Question Number 123 by novrya last updated on 25/Jan/15
$${Solve}\:{the}\:{differential}\:{equation}: \\ $$$$\frac{{d}^{\mathrm{2}} {y}}{{dx}^{\mathrm{2}} }−\mathrm{2}\frac{{dy}}{{dx}}+{y}={e}^{\mathrm{4}{x}} \\ $$
Answered by sudhanshur last updated on 07/Dec/14
$$\mathrm{Let}\:{y}={Ae}^{\mathrm{4}{x}} \: \\ $$$$\frac{{dy}}{{dx}}=\mathrm{4}{Ae}^{\mathrm{4}{x}} \\ $$$$\frac{{d}^{\mathrm{2}} {y}}{{dx}^{\mathrm{2}} }=\mathrm{16}{Ae}^{\mathrm{4}{x}} \\ $$$$\mathrm{16}{Ae}^{\mathrm{4}{x}} −\mathrm{8}{Ae}^{\mathrm{4}{x}} +{Ae}^{\mathrm{4}{x}} ={e}^{\mathrm{4}{x}} \\ $$$${A}=\frac{\mathrm{1}}{\mathrm{9}} \\ $$$${y}=\frac{\mathrm{1}}{\mathrm{9}}{e}^{\mathrm{4}{x}} \\ $$
Commented by 123456 last updated on 14/Dec/14
$${y}''−\mathrm{2}{y}'+\mathrm{1}=\mathrm{0} \\ $$$$\lambda^{\mathrm{2}} −\mathrm{2}\lambda+\mathrm{1}=\mathrm{0} \\ $$$$\Delta=\left(−\mathrm{2}\right)^{\mathrm{2}} −\mathrm{4}\left(\mathrm{1}\right)\left(\mathrm{1}\right) \\ $$$$\:\:\:\:=\mathrm{4}−\mathrm{4}=\mathrm{0} \\ $$$$\lambda=\frac{−\left(−\mathrm{2}\right)+\sqrt{\mathrm{0}}}{\mathrm{2}\left(\mathrm{1}\right)}=\mathrm{1}\: \\ $$$${y}_{{n}} =\left({c}_{\mathrm{1}} +{c}_{\mathrm{2}} {x}\right){e}^{{x}} \\ $$$${y}={y}_{{n}} +{y}_{{p}} =\left({c}_{\mathrm{1}} +{c}_{\mathrm{2}} {x}\right){e}^{{x}} +\frac{\mathrm{1}}{\mathrm{9}}{e}^{\mathrm{4}{x}} \\ $$
Commented by sudhanshur last updated on 15/Dec/14
$$\boldsymbol{\mathrm{Thank}}\:\boldsymbol{\mathrm{You}},\:\mathrm{123456}! \\ $$
*-*-*
According to the forum thread on the differential equation, what value does sudhanshur obtain for the constant A?

Given entries =>
*-*-*
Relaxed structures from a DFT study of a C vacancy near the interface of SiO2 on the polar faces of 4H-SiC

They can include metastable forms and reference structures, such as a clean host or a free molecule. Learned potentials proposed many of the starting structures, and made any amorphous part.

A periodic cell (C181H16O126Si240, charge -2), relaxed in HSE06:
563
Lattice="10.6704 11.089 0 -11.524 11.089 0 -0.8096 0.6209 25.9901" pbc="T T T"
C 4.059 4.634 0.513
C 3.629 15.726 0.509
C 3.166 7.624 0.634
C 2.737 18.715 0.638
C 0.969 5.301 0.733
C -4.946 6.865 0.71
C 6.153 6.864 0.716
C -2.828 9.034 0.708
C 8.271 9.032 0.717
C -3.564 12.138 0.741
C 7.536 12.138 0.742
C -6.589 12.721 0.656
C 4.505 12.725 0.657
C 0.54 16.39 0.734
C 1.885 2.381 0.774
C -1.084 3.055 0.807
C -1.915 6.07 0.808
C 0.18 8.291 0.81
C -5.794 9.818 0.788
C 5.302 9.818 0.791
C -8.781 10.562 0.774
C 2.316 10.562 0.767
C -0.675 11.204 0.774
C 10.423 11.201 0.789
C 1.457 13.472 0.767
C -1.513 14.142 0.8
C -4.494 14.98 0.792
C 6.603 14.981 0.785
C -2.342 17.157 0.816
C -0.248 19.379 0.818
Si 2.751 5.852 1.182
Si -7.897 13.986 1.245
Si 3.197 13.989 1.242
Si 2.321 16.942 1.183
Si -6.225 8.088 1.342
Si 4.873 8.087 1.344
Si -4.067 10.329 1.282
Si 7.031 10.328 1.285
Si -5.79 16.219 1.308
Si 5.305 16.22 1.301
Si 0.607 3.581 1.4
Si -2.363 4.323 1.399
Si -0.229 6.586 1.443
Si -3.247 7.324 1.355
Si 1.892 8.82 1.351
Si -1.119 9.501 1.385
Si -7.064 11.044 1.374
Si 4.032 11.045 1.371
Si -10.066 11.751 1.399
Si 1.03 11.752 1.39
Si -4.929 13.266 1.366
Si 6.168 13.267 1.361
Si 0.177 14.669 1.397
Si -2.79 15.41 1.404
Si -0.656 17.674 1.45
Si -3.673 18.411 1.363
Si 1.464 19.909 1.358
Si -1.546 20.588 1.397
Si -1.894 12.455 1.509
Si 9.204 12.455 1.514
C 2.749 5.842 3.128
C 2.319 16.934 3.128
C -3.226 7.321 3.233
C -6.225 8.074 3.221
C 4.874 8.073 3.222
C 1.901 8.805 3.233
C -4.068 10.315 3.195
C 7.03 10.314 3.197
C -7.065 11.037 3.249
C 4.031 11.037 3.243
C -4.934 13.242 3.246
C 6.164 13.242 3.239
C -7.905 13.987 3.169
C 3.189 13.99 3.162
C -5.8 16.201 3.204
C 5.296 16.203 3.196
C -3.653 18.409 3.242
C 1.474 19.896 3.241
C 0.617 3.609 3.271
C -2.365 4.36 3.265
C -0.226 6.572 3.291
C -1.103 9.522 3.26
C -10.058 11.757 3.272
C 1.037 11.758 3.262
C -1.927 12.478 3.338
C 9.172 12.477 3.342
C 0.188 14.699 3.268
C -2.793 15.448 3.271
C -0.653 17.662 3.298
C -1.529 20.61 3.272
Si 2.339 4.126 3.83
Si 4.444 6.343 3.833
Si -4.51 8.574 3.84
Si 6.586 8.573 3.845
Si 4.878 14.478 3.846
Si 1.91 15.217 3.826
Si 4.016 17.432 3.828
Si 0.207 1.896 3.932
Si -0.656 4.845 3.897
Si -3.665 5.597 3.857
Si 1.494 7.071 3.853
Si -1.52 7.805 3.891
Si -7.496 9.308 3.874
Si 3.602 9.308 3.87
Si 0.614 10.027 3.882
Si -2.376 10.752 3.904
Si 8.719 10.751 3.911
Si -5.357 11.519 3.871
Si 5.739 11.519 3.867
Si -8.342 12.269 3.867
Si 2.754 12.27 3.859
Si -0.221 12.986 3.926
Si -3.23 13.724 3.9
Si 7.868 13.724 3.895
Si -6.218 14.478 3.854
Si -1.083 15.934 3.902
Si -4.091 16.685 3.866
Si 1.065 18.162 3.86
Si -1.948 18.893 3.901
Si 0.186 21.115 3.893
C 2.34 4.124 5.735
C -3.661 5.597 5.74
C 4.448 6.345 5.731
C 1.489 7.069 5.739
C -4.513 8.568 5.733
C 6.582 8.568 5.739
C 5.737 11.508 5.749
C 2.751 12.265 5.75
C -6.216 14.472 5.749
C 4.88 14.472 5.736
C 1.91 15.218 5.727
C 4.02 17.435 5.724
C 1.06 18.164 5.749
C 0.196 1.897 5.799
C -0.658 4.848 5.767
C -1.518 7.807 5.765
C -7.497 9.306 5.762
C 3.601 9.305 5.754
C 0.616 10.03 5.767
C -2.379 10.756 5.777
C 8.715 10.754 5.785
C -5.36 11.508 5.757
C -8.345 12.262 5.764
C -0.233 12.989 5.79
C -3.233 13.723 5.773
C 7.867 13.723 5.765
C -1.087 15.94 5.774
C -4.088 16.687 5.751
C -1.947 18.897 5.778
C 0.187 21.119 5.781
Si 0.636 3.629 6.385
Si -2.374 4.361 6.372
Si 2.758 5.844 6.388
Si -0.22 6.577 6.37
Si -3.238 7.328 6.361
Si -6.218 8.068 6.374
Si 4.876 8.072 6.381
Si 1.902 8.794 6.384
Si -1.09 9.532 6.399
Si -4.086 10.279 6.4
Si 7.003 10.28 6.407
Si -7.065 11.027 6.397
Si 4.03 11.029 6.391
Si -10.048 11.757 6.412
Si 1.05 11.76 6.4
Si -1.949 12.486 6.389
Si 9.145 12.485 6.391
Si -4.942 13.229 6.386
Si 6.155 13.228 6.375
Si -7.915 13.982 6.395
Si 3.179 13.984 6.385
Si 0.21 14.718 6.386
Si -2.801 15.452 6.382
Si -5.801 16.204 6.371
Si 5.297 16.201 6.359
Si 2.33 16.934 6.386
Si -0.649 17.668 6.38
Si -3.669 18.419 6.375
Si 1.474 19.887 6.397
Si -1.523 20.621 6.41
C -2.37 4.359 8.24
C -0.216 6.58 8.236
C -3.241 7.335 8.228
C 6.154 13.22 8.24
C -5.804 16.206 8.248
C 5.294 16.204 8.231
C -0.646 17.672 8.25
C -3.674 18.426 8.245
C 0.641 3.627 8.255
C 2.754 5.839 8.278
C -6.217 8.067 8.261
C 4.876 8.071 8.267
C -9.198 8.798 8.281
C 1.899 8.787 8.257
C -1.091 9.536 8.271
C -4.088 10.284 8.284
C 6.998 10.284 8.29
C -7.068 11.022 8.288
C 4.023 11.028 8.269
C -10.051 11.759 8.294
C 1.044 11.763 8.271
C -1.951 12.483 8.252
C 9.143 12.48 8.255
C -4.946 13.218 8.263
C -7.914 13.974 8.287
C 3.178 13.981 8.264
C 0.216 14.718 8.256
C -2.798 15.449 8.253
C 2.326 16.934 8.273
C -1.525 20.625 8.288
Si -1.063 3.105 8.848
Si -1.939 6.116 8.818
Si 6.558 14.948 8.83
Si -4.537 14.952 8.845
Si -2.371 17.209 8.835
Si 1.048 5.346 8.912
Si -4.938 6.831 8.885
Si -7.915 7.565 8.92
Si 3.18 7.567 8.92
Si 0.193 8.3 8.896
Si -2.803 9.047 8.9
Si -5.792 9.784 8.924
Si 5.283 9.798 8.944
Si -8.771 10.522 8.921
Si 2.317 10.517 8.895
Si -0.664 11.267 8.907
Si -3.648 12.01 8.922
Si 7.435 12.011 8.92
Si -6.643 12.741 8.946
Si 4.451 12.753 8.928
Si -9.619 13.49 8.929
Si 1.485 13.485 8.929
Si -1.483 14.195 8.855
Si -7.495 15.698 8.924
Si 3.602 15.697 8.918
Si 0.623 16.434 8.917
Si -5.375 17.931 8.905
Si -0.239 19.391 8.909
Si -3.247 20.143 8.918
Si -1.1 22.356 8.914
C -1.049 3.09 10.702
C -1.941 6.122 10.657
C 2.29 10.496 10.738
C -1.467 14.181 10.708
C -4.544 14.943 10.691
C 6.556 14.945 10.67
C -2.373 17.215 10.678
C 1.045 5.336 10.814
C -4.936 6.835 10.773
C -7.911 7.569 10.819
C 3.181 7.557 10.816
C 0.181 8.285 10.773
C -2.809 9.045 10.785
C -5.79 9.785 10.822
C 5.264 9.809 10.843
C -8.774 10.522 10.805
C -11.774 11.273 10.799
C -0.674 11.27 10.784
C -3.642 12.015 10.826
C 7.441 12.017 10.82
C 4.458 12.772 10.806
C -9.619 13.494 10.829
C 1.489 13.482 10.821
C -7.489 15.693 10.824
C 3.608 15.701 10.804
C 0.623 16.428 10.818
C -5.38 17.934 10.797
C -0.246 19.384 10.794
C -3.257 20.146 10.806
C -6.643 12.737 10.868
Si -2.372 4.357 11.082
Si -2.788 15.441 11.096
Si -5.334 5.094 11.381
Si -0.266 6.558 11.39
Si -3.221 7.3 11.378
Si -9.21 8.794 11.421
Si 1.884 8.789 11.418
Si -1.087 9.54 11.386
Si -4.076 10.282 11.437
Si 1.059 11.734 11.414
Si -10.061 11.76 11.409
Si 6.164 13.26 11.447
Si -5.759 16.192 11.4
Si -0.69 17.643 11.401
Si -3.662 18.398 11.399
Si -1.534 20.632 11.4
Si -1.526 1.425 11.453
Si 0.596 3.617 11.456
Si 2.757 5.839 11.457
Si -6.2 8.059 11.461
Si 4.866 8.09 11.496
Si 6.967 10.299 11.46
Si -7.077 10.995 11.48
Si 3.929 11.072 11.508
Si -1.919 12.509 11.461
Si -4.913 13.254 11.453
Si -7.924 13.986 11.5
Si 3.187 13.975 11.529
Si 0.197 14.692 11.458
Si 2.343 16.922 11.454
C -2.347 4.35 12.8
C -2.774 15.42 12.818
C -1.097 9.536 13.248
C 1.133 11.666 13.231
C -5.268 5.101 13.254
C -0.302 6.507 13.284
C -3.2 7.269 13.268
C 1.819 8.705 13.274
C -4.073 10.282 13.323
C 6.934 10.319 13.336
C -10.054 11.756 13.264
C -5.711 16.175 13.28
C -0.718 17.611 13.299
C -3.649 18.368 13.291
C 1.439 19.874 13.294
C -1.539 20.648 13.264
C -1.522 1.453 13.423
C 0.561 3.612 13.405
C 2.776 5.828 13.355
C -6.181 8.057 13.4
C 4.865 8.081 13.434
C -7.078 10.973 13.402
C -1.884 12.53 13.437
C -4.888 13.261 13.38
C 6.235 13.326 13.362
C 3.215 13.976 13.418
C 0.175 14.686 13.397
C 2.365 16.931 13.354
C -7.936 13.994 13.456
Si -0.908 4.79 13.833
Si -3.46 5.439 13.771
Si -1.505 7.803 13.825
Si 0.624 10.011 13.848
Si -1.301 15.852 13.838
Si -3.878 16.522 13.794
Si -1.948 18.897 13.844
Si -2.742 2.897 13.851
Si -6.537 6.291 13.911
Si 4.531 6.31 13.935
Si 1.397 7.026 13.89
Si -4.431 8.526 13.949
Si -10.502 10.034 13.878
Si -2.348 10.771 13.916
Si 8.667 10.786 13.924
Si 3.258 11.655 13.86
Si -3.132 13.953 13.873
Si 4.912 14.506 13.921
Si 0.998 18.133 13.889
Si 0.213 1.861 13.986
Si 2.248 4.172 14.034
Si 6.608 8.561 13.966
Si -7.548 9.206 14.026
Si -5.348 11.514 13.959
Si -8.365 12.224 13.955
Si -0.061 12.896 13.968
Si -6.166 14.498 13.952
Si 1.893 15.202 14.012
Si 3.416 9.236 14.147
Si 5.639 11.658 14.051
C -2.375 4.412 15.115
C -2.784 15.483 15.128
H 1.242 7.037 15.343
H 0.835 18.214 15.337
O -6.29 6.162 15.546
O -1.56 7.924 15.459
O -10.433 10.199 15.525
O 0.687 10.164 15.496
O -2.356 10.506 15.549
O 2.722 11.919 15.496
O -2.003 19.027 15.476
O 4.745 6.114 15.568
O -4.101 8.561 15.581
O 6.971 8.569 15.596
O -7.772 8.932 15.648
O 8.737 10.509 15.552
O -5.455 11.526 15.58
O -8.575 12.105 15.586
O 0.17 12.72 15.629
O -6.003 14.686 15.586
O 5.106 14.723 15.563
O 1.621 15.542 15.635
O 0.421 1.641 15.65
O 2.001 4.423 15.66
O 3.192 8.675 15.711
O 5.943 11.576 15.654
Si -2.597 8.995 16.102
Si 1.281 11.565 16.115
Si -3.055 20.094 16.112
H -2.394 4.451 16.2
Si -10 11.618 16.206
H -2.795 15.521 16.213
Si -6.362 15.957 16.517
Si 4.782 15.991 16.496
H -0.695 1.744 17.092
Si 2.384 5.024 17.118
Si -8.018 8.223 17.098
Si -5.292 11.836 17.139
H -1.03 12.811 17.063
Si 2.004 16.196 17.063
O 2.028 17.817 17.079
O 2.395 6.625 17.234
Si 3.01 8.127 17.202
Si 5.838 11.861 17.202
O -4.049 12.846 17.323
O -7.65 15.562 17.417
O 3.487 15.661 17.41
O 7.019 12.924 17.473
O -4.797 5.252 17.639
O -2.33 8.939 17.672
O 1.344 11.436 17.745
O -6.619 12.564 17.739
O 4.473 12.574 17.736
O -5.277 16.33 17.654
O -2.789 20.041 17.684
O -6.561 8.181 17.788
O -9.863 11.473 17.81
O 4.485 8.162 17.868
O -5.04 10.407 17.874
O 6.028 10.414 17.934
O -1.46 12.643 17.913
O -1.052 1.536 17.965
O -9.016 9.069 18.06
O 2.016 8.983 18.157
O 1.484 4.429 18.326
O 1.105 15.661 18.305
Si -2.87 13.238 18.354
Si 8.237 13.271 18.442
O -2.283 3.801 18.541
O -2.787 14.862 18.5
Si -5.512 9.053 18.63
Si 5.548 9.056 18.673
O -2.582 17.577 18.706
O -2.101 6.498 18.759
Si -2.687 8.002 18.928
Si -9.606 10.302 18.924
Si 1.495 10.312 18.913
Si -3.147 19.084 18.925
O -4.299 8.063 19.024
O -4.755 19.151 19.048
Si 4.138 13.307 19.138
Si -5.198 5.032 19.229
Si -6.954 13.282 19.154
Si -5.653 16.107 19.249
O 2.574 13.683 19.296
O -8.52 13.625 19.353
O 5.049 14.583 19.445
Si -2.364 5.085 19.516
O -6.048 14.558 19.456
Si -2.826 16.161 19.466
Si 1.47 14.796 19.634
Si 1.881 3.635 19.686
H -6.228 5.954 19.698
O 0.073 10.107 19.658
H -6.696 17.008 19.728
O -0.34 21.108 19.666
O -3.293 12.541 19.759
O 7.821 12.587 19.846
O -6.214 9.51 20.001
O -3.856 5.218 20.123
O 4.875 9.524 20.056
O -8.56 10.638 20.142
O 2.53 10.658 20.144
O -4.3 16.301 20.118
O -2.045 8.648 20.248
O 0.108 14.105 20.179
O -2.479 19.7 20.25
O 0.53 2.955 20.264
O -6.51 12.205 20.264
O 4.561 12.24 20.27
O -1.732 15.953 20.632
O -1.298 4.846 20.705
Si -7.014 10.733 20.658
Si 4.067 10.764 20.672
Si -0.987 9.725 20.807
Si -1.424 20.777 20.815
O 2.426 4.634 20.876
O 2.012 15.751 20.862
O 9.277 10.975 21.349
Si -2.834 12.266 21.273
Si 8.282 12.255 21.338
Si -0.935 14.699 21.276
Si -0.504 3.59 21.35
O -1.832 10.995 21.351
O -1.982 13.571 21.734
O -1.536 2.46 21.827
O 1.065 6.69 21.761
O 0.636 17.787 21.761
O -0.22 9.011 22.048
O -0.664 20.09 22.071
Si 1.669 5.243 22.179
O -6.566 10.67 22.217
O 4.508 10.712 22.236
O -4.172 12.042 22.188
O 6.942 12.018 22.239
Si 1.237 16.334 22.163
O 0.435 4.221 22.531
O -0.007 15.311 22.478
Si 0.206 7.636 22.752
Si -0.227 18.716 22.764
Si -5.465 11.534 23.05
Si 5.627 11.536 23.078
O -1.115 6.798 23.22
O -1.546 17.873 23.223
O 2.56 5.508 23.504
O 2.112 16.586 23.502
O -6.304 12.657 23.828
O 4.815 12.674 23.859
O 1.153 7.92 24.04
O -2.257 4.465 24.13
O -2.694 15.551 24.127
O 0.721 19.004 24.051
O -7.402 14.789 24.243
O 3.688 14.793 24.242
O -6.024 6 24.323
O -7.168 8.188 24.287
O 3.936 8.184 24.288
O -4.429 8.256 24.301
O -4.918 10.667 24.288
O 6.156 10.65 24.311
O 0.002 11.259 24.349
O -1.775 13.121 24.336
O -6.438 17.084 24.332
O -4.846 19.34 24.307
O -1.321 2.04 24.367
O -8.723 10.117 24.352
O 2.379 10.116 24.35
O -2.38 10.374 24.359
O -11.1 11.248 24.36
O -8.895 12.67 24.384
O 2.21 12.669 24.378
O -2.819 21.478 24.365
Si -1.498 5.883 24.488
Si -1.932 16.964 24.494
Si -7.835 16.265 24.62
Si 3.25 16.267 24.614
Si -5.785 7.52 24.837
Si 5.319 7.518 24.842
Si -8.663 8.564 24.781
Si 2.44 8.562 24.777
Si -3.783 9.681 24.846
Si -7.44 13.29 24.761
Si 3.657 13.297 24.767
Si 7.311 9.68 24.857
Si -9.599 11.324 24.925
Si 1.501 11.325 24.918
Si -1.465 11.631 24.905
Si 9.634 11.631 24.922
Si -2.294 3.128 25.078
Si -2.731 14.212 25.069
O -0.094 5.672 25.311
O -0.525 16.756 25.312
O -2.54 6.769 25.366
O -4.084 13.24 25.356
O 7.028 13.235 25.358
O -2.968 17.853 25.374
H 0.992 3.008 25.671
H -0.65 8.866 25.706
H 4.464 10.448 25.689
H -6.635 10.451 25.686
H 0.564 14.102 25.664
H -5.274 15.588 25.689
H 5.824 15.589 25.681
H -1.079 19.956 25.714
*-*-*
Answer area =>
1/9